• **What the task asks**
In the records below, find the line that contains "Mg₂CuInSe₄ in P1, Cm" and the line that contains "NaBaCoH₆ in F4̄3m". Set down exactly those lines and every line between them, and nothing more.

• **Stored data**
First-principles data

Formula	Space group	System	measured	Theory	Remark	Result
In6Al2N3As5	R3m	-	-	DFT (PBEsol)	-	DOS within ~0.4 eV of EF 0.116 states/eV per atom
C4H6N6O3	C2/c, #15	+1.2% equibiaxial strain in (001)	-	HSE06+D3	-	computed smallest direct gap 3.551 eV
Sr2CN2F2	P-3m1, #164	-	-	HSE06 hybrid DFT	-	V/N 17.0 Å³ per atom
PNO2F6	C2/m, #12	-1% equibiaxial strain in (001)	-	HSE06+D3	-	V/N 12.0 Å³ per atom
PtRuW2	P4/mmm, #123	-	-	WC	-	⟨vF⟩ 6.193 10⁵ m/s
WMoNbSSe5	Cm, #8	-	-	GFN1-xTB (tight binding)	doubtful: the average over energy may be far from the value at the Fermi level itself, and can even change the other way	DOS within ~0.2 eV of EF 0.658 states/eV per atom
TiZrPb2O6	Pmm2, #25	-	-	DFT (PBEsol)	-	ΔEf -2.48 eV per atom
Co2B	I4/mcm, #140	at 7.5 gigapascals	Co2B (I4/mcm) at ambient pressure: volume = 8.85 Å³/atom (diffraction)	HSE12s	doubtful: it relaxed to a cell whose proportions differ from the given one's by over 8%	V/N 9.2 Å³ per atom
PdMoWV	P4mm, #99	P4mm-ordered, unlike-pair fraction 43%	-	DFT (PBEsol)	-	computed energy gap 0.00 eV
TiGe	Cmmm, #65	constrained to the TiSi lattice	-	r2SCAN meta-GGA	-	computed energy gap 0.00 eV
PI5	P4/nmm, #129	at 4 gigapascals	-	r2SCAN+D4	-	computed energy gap 0.00 eV
GaNiW6	Pm-3, #200	+1.2% equibiaxial strain in (110)	-	r2SCAN meta-GGA	-	DOS within ~0.2 eV of EF 0.540 states/eV per atom; strain energy per atom 6.287 meV/atom; avg. in-plane stress (+ = tension) 5.549 GPa
Hf2BiNaO6	C2/m, #12	constrained to the NaBiTi2O6 lattice	-	DFT (PBEsol)	-	direction-averaged hole mass mh (harmonic mean) 2.060 m_0
CrCoPt6	P4mm	-	-	PET-OMat-S (machine-learned potential)	-	bulk modulus K 200 GPa
Mn3Si	Pm-3n, #223	-	Mn3Si (DO3, Fm-3m): ordered moment = 1.7 μB (for Mn, B site, neutron diffraction)	HISS	-	DOS within ~0.2 eV of EF 0.326 states/eV per atom; spin polarization near the Fermi level 30.42 %; largest local spin magnetic moment μ_spin 4.208 μB
InScB2N4	P3m1	on the lattice of InAlB2N4	-	HSE06 hybrid DFT	-	avg. NN distance rNN 1.682 angstrom; average distance from the Sc site to its 4 nearest neighbors 1.930 angstrom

First-principles data

Calculations on FeCoP (Pnma) with DFT-r2SCAN yield an rms electron velocity at the Fermi level of 2.94 10⁵ m/s and a majority-spin plasma frequency squared minus minority-spin plasma frequency squared of 2.6 eV².
With r2SCAN+rVV10, we obtain for ordered Na0.5Li0.5Cl (Pmc21) a cell volume per atom of 24.0 A^3/atom.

DFT results

NbMoS4 in R3m, +3% shear strain between [11-20] and [1-100] by r2SCAN+D3(BJ) → calculated bandgap 0.00 eV
ZrPdNiAl in P6̄m2 by HSE06 hybrid DFT → calculated bandgap 0.00 eV
BiAsTe₃ in R3m by r2SCAN+rVV10 → calculated bandgap 0.50 eV
Ba₂SnBi₅ in I4mm, same cell size and shape as Ba₂AlBi₅ by HISS → calculated bandgap 0.00 eV
α-Li₃N, biaxially strained by -2.4% in the (0001) plane by PBE0 → calculated bandgap 2.72 eV; vs experimental value: unstrained Li3N (P6/mmm): band gap 2.2 eV (300 K)
ScGe₂SbTe₅ in P3m1, biaxially strained by -2% in the (0001) plane by HSE06 hybrid DFT → calculated bandgap 0.64 eV
Ga5AlSb3As3 in P3m1 by HSE06 hybrid DFT → calculated bandgap 0.25 eV
HfPt₂S₂Se₄ in P3m1, biaxially strained by -0.8% in the (0001) plane by sX-LDA → calculated bandgap 0.44 eV
Mg₂CuInSe₄ in P1, Cm configuration, 46% heteroatomic pairs by TASK → calculated bandgap 0.57 eV
La₂Al₂Pb₃Ge in P3m1, ε_[112̄0] = +1.6%, uniaxial by DFT-LDA → calculated bandgap 0.00 eV
Al₇P₂AsSb₄ in R3m by HLE17 → calculated bandgap 0.84 eV
Mg₂CdSn₂S₅ in R3m by r2SCAN meta-GGA → calculated bandgap 0.55 eV
Ta₅WMn₄ in P4/mmm, P = 12 GPa by DFT (PBEsol) → calculated bandgap 0.00 eV
NaBaCoH₆ in F4̄3m by vdW-DF2 → calculated bandgap 1.93 eV
V₂MoO₈ in Cmm2, biaxially strained by +1% in the (010) plane by evGW0@PBEsol → calculated bandgap 2.51 eV
C12H8AgN5O3 in C2 by HSE06+D3 → calculated bandgap 3.35 eV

Simulation summary

Sc8PdCu2 (space group C2/m), Ag substituting for Cu, 25% Ag by mBEEF → density of states within about 0.4 eV of the Fermi level 0.911 states/eV per atom
YAuSi (space group P6_3/mmc), neutral Y vacancy defect (v_Y), 24 atoms per supercell by DFT (r2SCAN) → density of states within about 0.4 eV of the Fermi level 0.455 states/eV per atom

• **Result of the exercise**
Mg₂CuInSe₄ in P1, Cm configuration, 46% heteroatomic pairs by TASK → calculated bandgap 0.57 eV
La₂Al₂Pb₃Ge in P3m1, ε_[112̄0] = +1.6%, uniaxial by DFT-LDA → calculated bandgap 0.00 eV
Al₇P₂AsSb₄ in R3m by HLE17 → calculated bandgap 0.84 eV
Mg₂CdSn₂S₅ in R3m by r2SCAN meta-GGA → calculated bandgap 0.55 eV
Ta₅WMn₄ in P4/mmm, P = 12 GPa by DFT (PBEsol) → calculated bandgap 0.00 eV
NaBaCoH₆ in F4̄3m by vdW-DF2 → calculated bandgap 1.93 eV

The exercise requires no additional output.